Text section start
Central Limit Theorem

Sampling distribution

Sampling distribution is the distribution of the means of sample statistics where the samples are taken from a particular population with the same sample size, n.

Standard Error

  • Standard error refers to the population standard deviation (or the sample standard deviation) divided by square root of the sample size.
  • The standard deviation of the sampling distribution of a statistic (the standard deviation of the sample means).
  • Typically, smaller than the population standard deviation
  • The spread of the sampling distribution, which we measure using the standard error.
  • If sigma is unknown which is often the case, remember sigma is the population standard deviation. Oftentimes, we don't have access to the entire population to calculate this number, we use S, the standard sample deviation to estimate the standard error. So that would be the standard deviation of one sample that we happen to have at hand.
  • if you're running a study as you can imagine, you would only take one sample. So that's the standard deviation of that sample that we would use as our best guess for the population standard deviation

Central Limit Theorem

The distribution of sample statistics is nearly normal, centered at the population mean, and with the standard error.

Conditions for CLT

  1. Independence: Sampled observations must be independent

    • Random sample (for observational studies) / random assignment (for experimental studies)
    • If sampling without replacement, n < 10% of population
  2. Sample size/skew: Either the population distribution is normal, or if the population distribution is skewed, the sample size is large (rule of thumb: n > 30)

    • Larger sample size yields a sampling distribution closer to normal regardless of the population distribution.
    • If the population distribution is nearly normal, then the sampling distribution will follow nearly normal for any sample size n.
    • ‘If sampling without replacement, n < 10% of the population’: Suppose you are trying to sample 10 out of 1000 people in a town. If you sample 10 people without replacement, the probability of getting people from the same household is lower than with sample size 100.
    • A higher sample size would yield a lower standard error.

Confidence Interval

Margin of error

Margin of error is calculated by a z score times standard error. It expresses the maximum expected difference between the true population parameter and a sample estimate of that parameter

Why Confidence Interval

If we report a point estimate, we probably won’t hit the exact population parameter. But if we report a range of plausible values we have a good shot at capturing the parameter.

Confidence Interval (for a population mean)

A plausible range of values for the population parameter. Computed as the sample mean +- a margin of error (critical value corresponding to the middle XX% of the normal distribution times the standard error of the sampling distribution.)

Conditions for CL

  1. Independence: Sampled observations must be independent

    • Random sample (for observational studies) / random assignment (for experimental studies)
    • If sampling without replacement, n < 10% of population
  2. Sample size/skew: n>= 30, larger if the population distribution is very skewed.

Confidence Level

You can build a confidence interval from a sample using the equation above. For 95%, the rule of thumb tells the corresponding z score is 2, but this is just an approximation. The real z score for 95% is 1.96. So the formula would be

Point estimate (the mean of the sample) +- 1.96 x SE

Suppose you took many samples and built a confidence interval from each sample using this equation. Then about 95% of those intervals would contain the true population mean(mu)

In this case, the proportion turns out to be 96% but it will approach to 95% as with more samples taken.
Text section end
### Directions for this task
Using the notes on the Central Limit Theorem and confidence intervals, answer these questions.
1. Which statistic is used to estimate the standard error when sigma is unknown?
2. How is the margin of error calculated?
3. What is the real z score for 95%?
Exercise data section start
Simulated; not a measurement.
{"formula": "V2O5", "space_group": "Pnma", "property": "point defect", "of": {"defect": "Ce on V's site", "site": ["V", "4c", 0.0703, 0.25, 0.1064]}, "method": {"name": "HSE06 supercell at one k-point, with the atoms held where r²SCAN+rVV10 left them after a search in PBEsol, and corrected for its size", "program": "VASP 6.6.1, with our DFT code for the band gap and the permittivities, and pydefect 0.10.1 for the correction", "known_error": "Levels of a 4f shell weren't checked against measurement, but in r²SCAN Eu's lay 1.1 and 2.9 eV nearer the valence band, in two crystals, than an empirical model of spectra puts them."}, "notes": ["Where Ce has a partly filled d or f shell, its levels are less sure, since its structures and spins are r²SCAN's, and a hybrid too can misplace such a shell. Spin–orbit coupling is left out, though it is strong in the f shell of Ce.", "This Ce has no valence electron left to give once the defect's charge is −1, so at +1 the further holes are on the host's atoms, some of which may have formed a new bond. Only the nearest neighbours are listed, so longer bonds may be left out.", "The remaining notes are on the crystal's structure and ground state.", "In our tests on thirteen oxides of pentavalent V, the gap in r²SCAN was from 13% narrower than the measured one to 30% wider, and more often wider."], "caution": "Some of these results are doubtful; see the notes after them.", "values": {"host_band_gap_eV": 3.56, "stable_charges": [1, 0, -1], "transition_levels": [{"charges": "+1/0", "above_valence_band_eV": 1.72, "below_conduction_band_eV": 1.84}, {"charges": "0/-1", "above_valence_band_eV": 1.81, "below_conduction_band_eV": 1.75}]}, "structure": {"cell": {"a": 9.897, "b": 3.555, "c": 9.849}, "sites": [["V", "4c", 0.0703, 0.25, 0.1064], ["V", "4c", 0.374, 0.25, 0.0168], ["O", "4c", 0.0711, 0.25, 0.5372], ["O", "4c", 0.2441, 0.25, 0.1437], ["O", "4c", 0.2882, 0.25, 0.8826], ["O", "4c", 0.4359, 0.25, 0.544], ["O", "4c", 0.4955, 0.25, 0.2523]], "relaxed_in": "r²SCAN+rVV10", "starting_structure": "a calculated one from the Materials Project"}, "ground_state": {"method": "r²SCAN+rVV10", "program": "our DFT code", "energy_above_hull_meV_per_atom": 26, "magnetic_order": "none"}, "notes_on_the_results": {"notes": ["Charges from +1 to −1 were calculated, in a supercell of 84 atoms whose images lie 9.8 Å apart. There, at one mean-value k-point, away from Γ, VASP relaxed nine defect structures with PBEsol, and then, with r²SCAN+rVV10, the best at each charge that the defect held. A relaxation stops, often at its first step in the second functional, once it is predicted to gain under 4 meV more in the first or 8 meV in the second, and that gain is counted. One that runs out of steps may have up to 50 meV left. The size correction (after Kumagai and Oba) uses a static permittivity of 7 to 21 by axis. Of two sites it is on the one that is lowest at a charge of −1, by 0.04 eV in PBEsol. Its other charges were started only there, and on another site its levels may differ.", "VASP then ran HSE06 on three of the defect's structures and on the perfect cell, with the atoms held. Those are the states that were stable in r²SCAN or might become so, and the hybrid hasn't tested any other charge. The valence-band top is the perfect cell's highest level, moved by r²SCAN's step from its k-point to the true top, and the gap of 3.6 eV is HSE06's by our DFT code.", "As the Fermi level rises through the gap, the defect's charge goes from +1 to 0, then −1. (+1/0) lies 1.72 eV above the valence-band top and 1.84 eV below the conduction-band bottom. (0/−1) lies 1.81 eV above the valence-band top and 1.75 eV below the conduction-band bottom.", "Counting from the valence-band top, the study from r²SCAN+rVV10's energies, in the same gap, has (+1/0) at 1.80 eV; (0/−1) at 1.84 eV.", "At a charge of −1, it has 4 O at 1.87 to 2.26 Å, where V had 4 O at 1.58 to 1.88 Å, and lies 0.5 Å off the site. At a charge of 0, with one unpaired electron and 74% of the atoms' spin on one O and one Ce, it has 4 O at 1.92 to 2.27 Å, where V had 4 O at 1.58 to 1.88 Å, and lies 0.8 Å off the site, and one O atom has moved 0.9 Å away from the defect's site. At a charge of +1, it has 5 O at 2.01 to 2.41 Å, where V had 4 O at 1.58 to 1.88 Å, and lies 0.7 Å off the site, and one O atom has moved 1.3 Å away from the defect's site.", "At a charge of +1, HSE06 leaves a force of 2.1 eV/Å, net of any in the perfect cell, on an atom, so that state might gain up to some tenths of an eV by relaxing.", "The charge 0 is stable by only 0.05 eV, which is within this method's error, so it may not be stable at all. In such a compound of V, HSE06's gap may be too wide as well as too narrow, and the levels' depths err with it.", "The remaining notes are on the crystal's structure and ground state.", "The crystal lies 26 meV per atom above another structure of this formula, one from our own calculations in space group P4/n."]}, "run_times": {"this_property": ["Our DFT code, r²SCAN single point (28 atoms, 32 k-points): 16 s on 4 vCPUs (AMD EPYC).", "Our DFT code, r²SCAN single point (28 atoms, 108 k-points): 9 s on 16 vCPUs (AMD EPYC).", "Our DFT code, r²SCAN single point with band energies, 3 runs (28 atoms, 32 k-points): from 8 s (bands at 30 k-points) to 13 s (bands at 67 k-points) on 16 vCPUs (AMD EPYC), summing to 29 s.", "Our DFT code, r²SCAN single point with band energies (28 atoms, 72 k-points, bands at 4 k-points): 19 s on 4 vCPUs (AMD EPYC).", "Our DFT code, HSE06 single point with band energies (28 atoms, 32 k-points, bands at 2 k-points): 3.0 min on 16 vCPUs (AMD EPYC).", "Our DFT code, r²SCAN DFPT Γ-point phonons, permittivity and Born charges with their ground state (28 atoms, 40 k-points, further k-points of its own for the field's response): 83 s on 16 vCPUs (AMD EPYC).", "pydefect, finite-size charge corrections, 10 runs: 2 to 3 s each on 4 vCPUs, summing to 25 s.", "Its runs, timed or not, include those on the perfect crystal, and the semilocal search for the defect's structures."]}}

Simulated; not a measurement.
{"formula": "Al(HPO4)(H2PO4)·H2O", "space_group": "P2_1/c", "property": "band gap under pressure", "method": {"name": "r²SCAN+rVV10, from cells of slightly less and more volume with the shape and atoms relaxed, at 0 K", "program": "dft", "known_error": "In our tests of r²SCAN on nine mostly stiff crystals without moments, the gap's dE/d ln V was on average 1.0 eV from the measured one and its dE/dP 7 meV per GPa, though a soft crystal's error per GPa can be many times that."}, "notes": ["Its molecules, chains or layers are only weakly bound to one another, so the modulus, and any slope per GPa, is rough.", "The remaining notes are on the crystal's structure and ground state.", "The gap in r²SCAN+rVV10 is typically 20 to 30% too narrow, by our tests."], "values": {"gap_slope_with_pressure_meV_per_GPa": 105, "gap_slope_with_log_volume_eV": -5.24, "least_direct_gap_slope_with_log_volume_eV": -5.0, "hydrostatic_bulk_modulus_GPa": 50.1}, "structure": {"cell": {"a": 7.753, "b": 9.117, "c": 9.281, "beta": 111.02}, "sites": [["Al", "4e", 0.1299, 0.2167, 0.435], ["H", "4e", 0.1187, 0.0902, 0.1365], ["H", "4e", 0.2326, 0.6144, 0.2389], ["H", "4e", 0.2585, 0.0371, 0.0632], ["H", "4e", 0.373, 0.7023, 0.5787], ["H", "4e", 0.442, 0.6445, 0.9283], ["P", "4e", 0.1331, 0.6193, 0.8667], ["P", "4e", 0.3785, 0.1023, 0.7668], ["O", "4e", 0.0306, 0.6518, 0.9732], ["O", "4e", 0.0818, 0.7184, 0.7265], ["O", "4e", 0.117, 0.0422, 0.3203], ["O", "4e", 0.1537, 0.103, 0.0454], ["O", "4e", 0.2844, 0.2016, 0.8439], ["O", "4e", 0.3498, 0.5641, 0.2932], ["O", "4e", 0.3425, 0.6564, 0.9702], ["O", "4e", 0.3395, 0.1378, 0.5982], ["O", "4e", 0.4065, 0.6134, 0.6463]], "relaxed_in": "r²SCAN+rVV10", "starting_structure": "a calculated one from the Materials Project"}, "ground_state": {"method": "r²SCAN+rVV10", "program": "dft", "energy_above_hull_meV_per_atom": 0, "band_gap_eV": 6.41, "magnetic_order": "none"}, "notes_on_the_results": {"notes": ["With 2% less and more volume (steps of 0.02 in ln V), and the shape and atoms relaxed, the pressure changes by +1.07 and −0.93 GPa, which is a bulk modulus of 50.1 GPa. Each 1% of volume changes a by 0.47%, b by 0.29% and c by 0.15%, and the angles too.", "The r²SCAN+rVV10 gap changes by +106 meV when squeezed and by −103 meV when stretched, so dE/d ln V is −5.24 eV and dE/dP is 104.5 meV per GPa.", "The least direct gap changes by +98 meV when squeezed and by −102 meV when stretched, so its dE/d ln V is −5.00 eV and its dE/dP is 99.8 meV per GPa."]}, "run_times": {"this_property": ["r²SCAN+rVV10 relaxation in a fixed cell, 9 runs (68 atoms, 72 k-points): from 40 s (5 steps) to 2.4 min (9 steps) on 16 vCPUs, summing to 14 min.", "r²SCAN+rVV10 single point with band energies, 3 runs (68 atoms, 20 k-points, bands at 49 k-points): 51 to 69 s each on 16 vCPUs (Intel Xeon), summing to 3.0 min.", "Together these used 4.6 vCPU-hours."]}}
Exercise data section end
### Result below
1. S, the sample standard deviation.
2. By multiplying a z score by the standard error.
3. 1.96